In 2017, households in the European Union (EU) spent over €2 000 bn (equivalent to 13.1% of EU GDP) on "housing, water, electricity, gas and other fuels". This represents 24.2% of their total consumption expenditure and is by far the EU's largest household expenditure item, ahead of transport (13.0%), food and non-alcoholic beverages (12.2%), restaurants and hotels (8.8%) as well as recreation and culture (8.5%).
Of all household expenditure main items, housing was the item that saw the most significant increase in spending over the last decade, rising from a share of 22.7% of total household expenditure in 2007 to 24.2% in 2017 (or +1.5 percentage points).
A more complete overview of household final consumption expenditure, broken down by consumption purpose, is available in this interactive infographics.
Finland, Denmark and the United Kingdom spend highest share of household expenditure on housing, Malta spends least.
In the vast majority of EU Member States, "housing, water, electricity, gas and other fuels" represents the most substantial item of household expenditure. In 2017, the share of household expenditure devoted to housing was largest in Finland (28.8%), Denmark (28.7%) and the United Kingdom (26.7%). They were followed by France (26.2%), Sweden (26.1%) and Czechia (25.4%). At the opposite end of the scale, Malta (10.1%), Lithuania (14.8%) and Cyprus (15.4%) spent the lowest share of their household expenditure on housing.

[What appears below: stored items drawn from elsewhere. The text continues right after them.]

When Ba3In2O5Te [P4/mmm] is calculated with r2SCAN+SOC (remark: The undoped crystal's own electrons and holes change the coefficient by 10 μV/K or more up to 10¹⁹ per cm³ at 300 K, up to 10²⁰ at 600 K and up to 10²⁰ at 900 K, and the second set's often at heavier doping and lower temperature too. Those values, of which some even have their sign reversed, hang on the gap, and on giving electrons and holes the same relaxation time. r2SCAN usually makes a gap too narrow. HSE06 gives these bands a gap of 0.42 eV), the intrinsic carrier density at 300 K is 3.9e+18 cm⁻³, the intrinsic carrier density at 600 K is 1.4e+19 cm⁻³ and the intrinsic carrier density at 900 K is 3e+19 cm⁻³.

When AuRhS2 [No. 166] is calculated with HSE06+SOC, the intrinsic carrier density at 900 K is 1.6e+16 cm⁻³.

We ran r2SCAN+SOC on LiSrAs [No. 62] and found that its intrinsic carrier density at 900 K is 9.2e+15 cm⁻³.

We ran HSE06+SOC on příbramite (CuSbSe2) [Pnma] and found that its intrinsic carrier density at 600 K is 3.3e+15 cm⁻³ and its intrinsic carrier density at 900 K is 2.6e+17 cm⁻³.

We ran HSE06+SOC on luzonite Ga0.75Al0.25As and found that its intrinsic carrier density at 900 K is 1.6e+15 cm⁻³.

When Y2GeTaN5 [No. 36] is calculated with r2SCAN+SOC (remark: The undoped crystal's own electrons and holes change the coefficient by 10 μV/K or more up to 10¹⁸ per cm³ at 600 K and up to 10¹⁹ at 900 K, and the second set's often at heavier doping and lower temperature too. Those values, of which some even have their sign reversed, hang on the gap, and on giving electrons and holes the same relaxation time. r2SCAN usually makes a gap too narrow. HSE06 gives these bands a gap of 1.14 eV), the intrinsic carrier density at 300 K is 8.3e+13 cm⁻³, the intrinsic carrier density at 600 K is 1.1e+17 cm⁻³ and the intrinsic carrier density at 900 K is 1.8e+18 cm⁻³.

When Mg3Ta6O11 [No. 164] is calculated with r2SCAN+SOC (remark: The undoped crystal's own electrons and holes change the coefficient by 10 μV/K or more up to 10¹⁹ per cm³ at 600 K and up to 10²⁰ at 900 K, and the second set's often at heavier doping and lower temperature too. Those values, of which some even have their sign reversed, hang on the gap, and on giving electrons and holes the same relaxation time. r2SCAN usually makes a gap too narrow. HSE06 gives these bands a gap of 1.17 eV), the intrinsic carrier density at 300 K is 4.7e+15 cm⁻³, the intrinsic carrier density at 600 K is 2e+18 cm⁻³ and the intrinsic carrier density at 900 K is 2e+19 cm⁻³.

We ran r2SCAN+SOC on LaIrO3 [No. 62] (remark: The undoped crystal's own electrons and holes change the coefficient by 10 μV/K or more up to 10¹⁹ per cm³ at 900 K, and the second set's often at heavier doping and lower temperature too. Those values hang on the gap, and on giving electrons and holes the same relaxation time. r2SCAN usually makes a gap too narrow. HSE06 gives these bands a gap of 2.16 eV) and found that its intrinsic carrier density at 600 K is 2.1e+16 cm⁻³ and its intrinsic carrier density at 900 K is 1.2e+18 cm⁻³.

We ran r2SCAN+SOC on TaNiB2 [No. 62] (remark: The undoped crystal's own electrons and holes change the coefficient by 10 μV/K or more up to 10²¹ per cm³ at 300 K, up to 10²¹ at 600 K and up to 10²¹ at 900 K, and the second set's often at heavier doping and lower temperature too. Those values hang on the overlap, and on giving electrons and holes the same relaxation time. r2SCAN can close a real gap. HSE06 gives these bands no gap) and found that its intrinsic carrier density at 300 K is 2.8e+21 cm⁻³, its intrinsic carrier density at 600 K is 2.9e+21 cm⁻³ and its intrinsic carrier density at 900 K is 3.2e+21 cm⁻³.

When ZnTe [No. 186] is calculated with r2SCAN+SOC, the intrinsic carrier density at 900 K is 8.1e+14 cm⁻³.

When orthorhombic Sr2Ge [No. 62] is calculated with HSE06+SOC, the intrinsic carrier density at 600 K is 1.7e+16 cm⁻³ and the intrinsic carrier density at 900 K is 5.8e+17 cm⁻³.

We ran r2SCAN+SOC on Sr6GaN5 [P63/mcm] (remark: The undoped crystal's own electrons and holes change the coefficient by 10 μV/K or more up to 10¹⁹ per cm³ at 600 K and up to 10²⁰ at 900 K, and the second set's often at heavier doping and lower temperature too. Those values, of which some even have their sign reversed, hang on the gap, and on giving electrons and holes the same relaxation time. r2SCAN usually makes a gap too narrow. HSE06 gives these bands a gap of 1.17 eV) and found that its intrinsic carrier density at 300 K is 8.4e+14 cm⁻³, its intrinsic carrier density at 600 K is 4.8e+17 cm⁻³ and its intrinsic carrier density at 900 K is 5.7e+18 cm⁻³.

The source dataset can be found here.
Share of expenditure on housing increased mainly in Finland
Between 2007 and 2017, the share of "housing, water, electricity, gas and other fuels" in total household expenditure grew in most Member States. In particular, the highest increase over this 10-year time period was recorded in Finland (from 24.0% of total household expenditure in 2007 to 28.8% in 2017, or a rise of 4.8 percentage points – pp), ahead of Portugal (+3.8 pp), the Netherlands (+3.7 pp), Ireland (+3.5 pp), Bulgaria (+3.4 pp) and Spain (+3.0 pp).
In contrast, the share of "housing, water, electricity, gas and other fuels" in total household expenditure dropped between 2007 and 2017 in Slovakia (from 26.3% in 2007 to 23.7% in 2017, or a decrease of 2.6 pp), followed by Estonia (-1.0 pp), Poland (-0.8 pp), Germany and Malta (both -0.7 pp), Hungary (-0.5 pp) and Sweden (-0.1 pp), while it remained stable in Latvia.